Nowadays, understanding the Internet is one of the major issues in theoretical computer science [1]. Toward this direction, a number of researchers consider the Internet as a system of rational selfish agents (or users), each acting his/her own profit. This simplification makes the use of many notions introduced in noncooperative game theory possible [2,3], where every agent determines her behavior (strategy) based on the other agents’ strategies. The aim of every agent is to maximize her own individual profit, without taking into account the consequences of her choice to the other agents or to the system’s performances. A central notion in this field is the notion of Nash equilibrium [2] defined as a combination of (deterministic or randomized) choices (strategies), one for each agent, from which no agent has an incentive to unilaterally change her strategy.
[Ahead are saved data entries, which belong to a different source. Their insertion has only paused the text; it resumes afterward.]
Calculated properties

Formula; Symmetry; System; experiment; Functional; Result
AlPd₂; I4/mmm, No. 139; -; -; r2SCAN meta-GGA; bulk modulus 169 GPa
TcIn₃Ba₄O₁₂; Im3̄m, No. 229; -; -; r2SCAN meta-GGA; "shear modulus G 70 GPa; E 178 GPa"
MoTaTe₃I; Pmna, No. 53; -; -; r2SCAN+rVV10; formation energy -0.34 eV per atom
NbZrGe; P4/nmm, No. 129; -; -; r2SCAN meta-GGA; atomic volume 18.7 A^3/atom
CuGd₃O₆; P1̄, No. 2; -; -; HSE06 hybrid DFT; "largest site-resolved magnetic moment 6.87 μ_B; μ_0M 0.00 T; FM stabilisation energy against the most favourable competing order -2 meV per magnetic atom"
Ti₄MgC₂N₃; R3̄m, No. 166; (101̄10) surface; -; r2SCAN meta-GGA; r2SCAN E_ads(H₂, molecular) -0.12 eV
NiAs-type MoN; -; -; MoN (P63mc): shear modulus 190 GPa (ultrasonic sound velocities); r2SCAN meta-GGA; "shear modulus G 238 GPa; E 588 GPa"
AlVMn₂; Fm3̄m, No. 225; -; -; r2SCAN meta-GGA; "mass density 5.62 g/cm3; energy above the convex hull of competing phases -32 meV/atom; cohesive energy per atom 4.04 eV per atom; electronic density of states at the Fermi level N(E_F) 0.42 per eV per atom"
SiCH₂; P3m1, No. 156; -; -; HSE06 hybrid DFT; calculated smallest direct gap 6.26 eV
AuAg₂F; R3m, No. 160; -; -; r2SCAN meta-GGA; "mass density 11.56 g/cm3; energy above the convex hull of competing phases 107 meV/atom"
Au₂PdZr; Pmmn, No. 59; (001) surface; -; r2SCAN meta-GGA; work function φ 4.52 eV
AlLaI₆; P1̄, No. 2; (010) surface; -; r2SCAN meta-GGA; specific surface energy 0.02 J m⁻²
Zr25Te48; P2/m; -; -; r2SCAN meta-GGA; "mass density 5.99 g/cm3; energy above the convex hull of competing phases -2 meV/atom; cohesive energy per atom 4.51 eV per atom; electronic density of states at the Fermi level N(E_F) 0.27 per eV per atom"
BiLiO₃; C2/m, No. 12; (001) surface, slab: large; -; the study of adsorption in HSE06 (starting from r2SCAN's structures); E_ads of OH (HSE06) 2.58 eV
Hf₂GeTe₂; R3̄m, No. 166; -; -; r2SCAN meta-GGA; "shear modulus G 22 GPa; E 55 GPa"
In₃Cu₇Pd₈; Cmmm, No. 65; (331) surface; -; r2SCAN+rVV10; work function φ 4.78 eV
CoTaB₃; Cmcm, No. 63; (111) surface, no spin; -; r2SCAN meta-GGA; work function φ 4.58 eV
Ni₂KSi₂F; I4/mmm, No. 139; -; -; r2SCAN meta-GGA; bulk modulus 66 GPa
KSbS₂; C2/c, No. 15; -; -; HSE06 hybrid DFT; formation energy -0.80 eV per atom
Be₃B₁₃N₁₅; R3m, No. 160; -; -; r2SCAN meta-GGA; atomic volume 6.4 A^3/atom
SnPbK₂I₂Cl₄; P2₁/c, No. 14; -; -; G0W0 from r2SCAN (with r2SCAN's spin-orbit coupling added); "calculated G0W0+SOC direct band gap 2.73 eV; calculated G0W0+SOC direct–fundamental gap difference 0.00 eV"
VAcO₃; C2/c, No. 15; (311̄) surface; -; r2SCAN meta-GGA; specific surface energy 1.35 J m⁻²
InAgGeSe₂S₂; C2, No. 5; Ga(Ge) defect; -; the study of a defect (r2SCAN, along one configuration coordinate); "acceptor-related photoluminescence bandwidth (room temperature) 0.29 eV; total Huang-Rhys (HR) factor of the defect centre 11.8"
InAu₃O₆; C2/m, No. 12; -; -; r2SCAN meta-GGA; atomic volume 14.4 A^3/atom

The existence of such an equilibrium is assured for every finite game from the famous theorem of Nash [2]. However, even if, in the last few years, some progress has been made for particular classes of games [4,5], it remains an open question to decide whether or not the problem of computing Nash equilibrium is in general solvable in polynomial time. This question is actually among the most challenging open questions in theoretical computer science [1]. However, a much progress has been made in the related question of evaluating the impact of the selfishness of the agents on the efficient use of the system, or, in other words, on the social welfare measured in terms of an appropriate global objective function. Given that for a finite game there are, in general, a number of different Nash equilibria that may have different objective function values, this question is very similar to the one of evaluating the quality of a feasible solution for a combinatorial optimization problem. Exploiting this relation, Koutsoupias and Papadimitriou [6] adopted a worst-case approach and they introduced the notion of the price of anarchy (also known as coordination ratio), which is defined as the ratio of the value of the objective function in the worst Nash equilibrium and its value at the optimum. In fact, the price of anarchy evaluates the cost of the lack of coordination-as opposed to the competitive ratio, that evaluates the lack of information

in the context of the on-line computation or the approximation ratio, that is used to evaluate the lack of unbounded computational resources in the context of the off-line computation.